In compiling this Strategic Dossier, the IISS has sought to put the best available facts on this difficult issue before the wider public. This Strategic Dossier does not attempt to make a case, either way, as to whether Saddam Hussein’s WMD arsenal is a casus belli per se. Wait and the threat will grow; strike and the threat may be used. Clearly, governments have a pressing duty to develop early a strategy to deal comprehensively with this unique international problem.

Hear, hear.

Update: Just noticed Perry’s post below – not only he got there first with Tony’s dossier but also makes a similar point. Oh, well, great minds think alike.

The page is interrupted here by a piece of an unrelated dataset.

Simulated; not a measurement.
{"formula": "Mg3Ti2O7", "space_group": "Cmc2_1", "property": "lattice thermal conductivity", "of": {"temperature_K": 300}, "method": {"name": "the phonons' Boltzmann equation with three-phonon, four-phonon and isotope scattering, and wave-like tunnelling between branches, on forces from r²SCAN", "program": "The DFT code, phono3py 4.13 and FourPhonon 1.3, with our own scripts for the force constants", "known_error": "In our test of r²SCAN near 300 K on 44 crystals that are bonded in three dimensions, it lay typically 13% above single crystals' measured values and 50% above polycrystals', and one in ten was off by a factor of 2."}, "notes": ["The crystal is taken as perfectly ordered, and any mixing of its elements on one kind of site, as in a solid solution, would usually lower the conductivity, and greatly if their masses differ widely.", "The conductivity is a mean over directions, for the perfect lattice as it is at 0 K, whether or not that survives to this temperature.", "The force constants were fitted to the forces in 70 randomly displaced supercells, with Born charges found by perturbation theory with r²SCAN.", "The strongest bonds set the cubic forces' share, which says little of a loosely held atom.", "The carriers' medians are weighted by the heat that each mode carries, and that of the free path needn't be the product of the other two. These medians follow whichever modes still carry the heat, so more scattering can raise them.", "Branches are counted from the lowest at each wavevector.", "The phonons' mesh has 294 wavevectors, and a listed mode's share of the heat is that of all its equivalent wavevectors together. The modes nearest Γ also stand for the longer waves that the mesh misses, so their shares, and those of the lowest frequencies, depend on the mesh.", "Tunnelling between branches is in the conductivity, and is left out of the shares of the heat and of the medians.", "The grains' walls are taken to scatter every phonon. The values by axis within one grain have the bulk crystal's tunnelling.", "An element's sites are numbered in the order in which the structure lists them.", "Wavevectors q are in the reciprocal axes of the conventional cell.", "The remaining notes are on the crystal's structure and ground state.", "In a wide-gap oxide of Ti, V, Nb, Ta, Mo or W, the gap in r²SCAN is typically 0 to 15% below the measured edge of absorption, by our tests."], "values": {"conductivity_W_per_m_K": 3.8, "conductivity_by_axis_W_per_m_K": {"a": 3.7, "b": 4.1, "c": 3.7}, "isotopically_pure_conductivity_W_per_m_K": 3.8, "conductivity_in_100_nm_grains_W_per_m_K": 3.1, "conductivity_by_axis_within_one_100_nm_grain_W_per_m_K": {"a": 2.6, "b": 3.4, "c": 3.2}, "frequency_below_which_heat_is_carried_in_100_nm_grains_cm-1": {"50%": 93, "90%": 329}, "percent_of_heat_by_the_lowest_three_branches_in_100_nm_grains": 59, "lattice_thermal_diffusivity_mm2_per_s": 1.2, "isochoric_heat_capacity_MJ_per_m3_K": 3.07, "heat_carriers": {"median_free_path_nm": 22, "median_speed_km_per_s": 4.2, "median_lifetime_ps": 5.3, "percent_of_heat_capacity_that_carries_half_the_heat": 0.37}, "frequency_below_which_heat_is_carried_cm-1": {"50%": 75, "90%": 295}, "percent_of_heat_by_frequency_cm-1": {"0 to 50": 25, "50 to 100": 41, "100 to 150": 10, "150 to 200": 6, "200 to 250": 4, "250 to 300": 4, "300 to 350": 4, "350 to 400": 2, "over 400": 4}, "percent_of_heat_by_branch": {"1": 21, "2": 34, "3": 15, "4": 4, "5": 2, "6": 1, "7 to 72": 23}, "modes_that_carry_the_most_heat": [{"branch": 2, "at": "q = (1/3, 0, 0)", "equivalent_wavevectors": 2, "frequency_cm-1": 31, "speed_km_per_s": 4.9, "lifetime_ps": 51, "percent_of_heat": 6.4}, {"branch": 2, "at": "q = (0, 1/7, 0)", "equivalent_wavevectors": 2, "frequency_cm-1": 48, "speed_km_per_s": 5.0, "lifetime_ps": 27, "percent_of_heat": 6.0}, {"branch": 3, "at": "q = (1/3, 0, 0)", "equivalent_wavevectors": 2, "frequency_cm-1": 56, "speed_km_per_s": 8.7, "lifetime_ps": 15, "percent_of_heat": 5.9}, {"branch": 3, "at": "q = (0, 0, 1/7)", "equivalent_wavevectors": 2, "frequency_cm-1": 84, "speed_km_per_s": 8.7, "lifetime_ps": 6.5, "percent_of_heat": 4.2}, {"branch": 1, "at": "q = (1/3, 0, 0)", "equivalent_wavevectors": 2, "frequency_cm-1": 30, "speed_km_per_s": 4.7, "lifetime_ps": 34, "percent_of_heat": 3.9}, {"branch": 2, "at": "q = (1/3, 1/7, 1/7)", "equivalent_wavevectors": 8, "frequency_cm-1": 70, "speed_km_per_s": 4.4, "lifetime_ps": 6.8, "percent_of_heat": 3.2}, {"branch": 2, "at": "q = (0, 0, 1/7)", "equivalent_wavevectors": 2, "frequency_cm-1": 40, "speed_km_per_s": 4.2, "lifetime_ps": 20, "percent_of_heat": 3.1}, {"branch": 1, "at": "q = (0, 1/7, 1/7)", "equivalent_wavevectors": 4, "frequency_cm-1": 62, "speed_km_per_s": 4.4, "lifetime_ps": 9.5, "percent_of_heat": 2.6}], "heat_capacity_weighted_anharmonic_linewidth_percent_of_frequency": 3.2, "cubic_forces_at_classical_thermal_displacements_percent_of_harmonic": 14, "four_phonon_percent_of_heat_carrying_phonons_scattering": 11, "tunnelling_percent_of_conductivity": 28}, "structure": {"cell": {"a": 17.729, "b": 5.131, "c": 5.316}, "sites": [["Mg", "4a", 0, 0.2411, 0], ["Mg", "8b", 0.1945, 0.2566, 0.1171], ["Ti", "8b", 0.1061, 0.2579, 0.5587], ["O", "4a", 0, 0.1358, 0.6073], ["O", "8b", 0.0798, 0.422, 0.2179], ["O", "8b", 0.1324, 0.0626, 0.8476], ["O", "8b", 0.2062, 0.3721, 0.4913]], "relaxed_in": "r²SCAN", "starting_structure": "a calculated one from the Alexandria database"}, "ground_state": {"method": "r²SCAN", "program": "dft", "energy_above_hull_meV_per_atom": 72, "magnetic_order": "none"}, "notes_on_the_results": {"notes": ["The conductivity would be 10% higher without four-phonon scattering, and unchanged in the relaxation-time approximation.", "Our own correction for the longest sound waves, which phono3py's mesh samples poorly, gives 13% of the conductivity.", "Tunnelling isn't calculated again for the mean values without four-phonon scattering, with one isotope of each element and in grains, but is held at 1.1 W/(m K).", "By the fitted force constants, the lowest optical mode at Γ is 75 cm⁻¹, with 64% of its kinetic energy on O (37% on O3 and 21% on O2), 22% on Mg (12% on Mg1) and 14% on Ti; and the lowest mode of the waves that double the cell, at the zone-boundary point q = (1, 0, 0), is 69 cm⁻¹, with 53% of its kinetic energy on O (28% on O3 and 15% on O2), 24% on Ti and 23% on Mg (17% on Mg2).", "A separate calculation of its harmonic spectrum, by frozen waves, found no imaginary mode at its own wavevectors."]}, "run_times": {"this_property": ["Drawing of randomly displaced supercells: 4 s on 4 vCPUs (Intel Xeon).", "r²SCAN single point, 74 runs: from 9 s (72 atoms, 2×2×2 k-mesh) to 45 s (120 atoms, 2×2×2 k-mesh) on 16 vCPUs (AMD EPYC), summing to 22 min.", "r²SCAN DFPT permittivity and Born charges with their ground state (24 atoms, 36 k-points, further k-points of its own for the field's response): 28 s on 16 vCPUs (AMD EPYC).", "phono3py and FourPhonon, phonon Boltzmann transport with three-phonon scattering and randomly sampled four-phonon processes, after a fit of force constants to given forces (24 atoms, 294 three-phonon q-points): 7.4 min on 16 vCPUs (AMD EPYC).", "Together these used 8.1 vCPU-hours."]}}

Now this is rather interesting!

Here is the UK government’s dossier on Iraq’s weapons of mass destruction. As it is rather extensive I have yet to wade through the whole thing. Read it and see what you think.

The threat posed to international peace and security, when WMD are in the hands of a brutal and aggressive regime like Saddam’s, is real. Unless we face up to the threat, not only do we risk undermining the authority of the UN, whose resolutions he defies, but more importantly and in the longer term, we place at risk the lives and prosperity of our own people.

Well the UN has no authority, moral or practical, so that point means exactly nothing. On the last point, that is putting it mildly!

I rather suspect it will not change too many people’s minds regarding the justification of military action against Saddam Hussain’s regime as I have observed that the facts of the matter have only a limited bearing on the positions people take.